▸ PROMPT
According to the excerpt on adding files and records with NufxLib, which error is returned when "must overwrite" is set and there is no matching record?

▸ EXCERPT
The OnlyUpdateOlder flag is considered next. If it's set to true, and an existing, identically named file in the archive appears to be the same age or newer than the file being added, the record creation attempt fails with an error (kNuErrNotNewer).
The HandleExisting flag comes into play if we get past the first two. If a matching entry is found in the archive, NufxLib either deletes it and allows the add, prompts the user for instructions, or rejects it with an error. NuAddFile and NuAddRecord will return with kNuErrRecordExists if they can't replace an existing record. If "must overwrite" is set, and a matching record does not exist, then kNuErrDuplicateNotFound is returned.
Both AddFile and AddRecord check for duplicates among existing and newly added files. You aren't allowed to delete items that were just added, so HandleExisting flag is ignored for files you have marked for addition but haven't yet flushed.

▸ RECORD EXCERPTS
Relaxed crystal structures

MnO(OH) (P21/c), relaxed in r2SCAN:
{"group": "P2_1/c", "cell": {"a": 5.314, "b": 5.285, "c": 5.297, "beta": 114.58}, "sites": [["Mn", "4e", 0.7641, 0.0145, 0.7556], ["O", "4e", 0.3755, 0.123, 0.6278], ["O", "4e", 0.8779, 0.1268, 0.1211], ["H", "4e", 0.2822, 0.0274, 0.7295]]}

MnH2 (P42/mnm), relaxed in r2SCAN:
{"group": "P4_2/mnm", "cell": {"a": 4.031, "c": 2.741}, "sites": [["Mn", "2a", 0, 0, 0], ["H", "4f", 0.3091, 0.3091, 0]]}

MnH2 (P41212), relaxed in r2SCAN:
{"group": "P4_12_12", "cell": {"a": 3.539, "c": 9.459}, "sites": [["Mn", "4a", 0.2734, 0.2734, 0], ["H", "8b", 0.2256, 0.2723, 0.199]]}

MnHF (Pmn21), relaxed in r2SCAN:
{"group": "Pmn2_1", "cell": {"a": 3.094, "b": 4.683, "c": 4.611}, "sites": [["Mn", "2a", 0, 0.2894, 0], ["H", "2a", 0, 0.5435, 0.3276], ["F", "2a", 0, 0.9488, 0.7095]]}

MnO(OH) (Pc), relaxed in r2SCAN:
{"group": "Pn", "cell": {"a": 4.863, "b": 4.365, "c": 3.109, "beta": 96.72}, "sites": [["Mn", "2a", 0, 0.2265, 0], ["O", "2a", 0.3405, 0.4817, 0.0504], ["O", "2a", 0.6563, 0.0174, 0.9666], ["H", "2a", 0.4764, 0.308, 0.0304]]}

Mn3HF5 (Pmn21), relaxed in r2SCAN:
{"group": "Pmn2_1", "cell": {"a": 9.694, "b": 4.819, "c": 4.803}, "sites": [["Mn", "2a", 0, 0.2736, 0.022], ["Mn", "4b", 0.3412, 0.2556, 0.9847], ["H", "2a", 0, 0.5652, 0.3063], ["F", "4b", 0.3335, 0.5458, 0.3051], ["F", "2a", 0, 0.9619, 0.7023], ["F", "4b", 0.3304, 0.9376, 0.6956]]}

CsMnHO (Ima2), relaxed in r2SCAN:
{"group": "Ima2", "cell": {"a": 5.742, "b": 8.556, "c": 6.159}, "sites": [["Cs", "4b", 0.25, 0.6267, 0.08], ["Mn", "4b", 0.25, 0.1334, 0.0934], ["O", "4b", 0.25, 0.1963, 0.3916], ["H", "4a", 0, 0, 0.0342]]}

CsMnF4 (Pbam), relaxed in r2SCAN:
{"group": "Pbam", "cell": {"a": 5.576, "b": 5.652, "c": 6.362}, "sites": [["Cs", "2a", 0, 0, 0], ["Mn", "2d", 0, 0.5, 0.5], ["F", "4f", 0, 0.5, 0.2121], ["F", "4h", 0.2292, 0.1959, 0.5]]}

▸ WRITTEN ANSWER
kNuErrDuplicateNotFound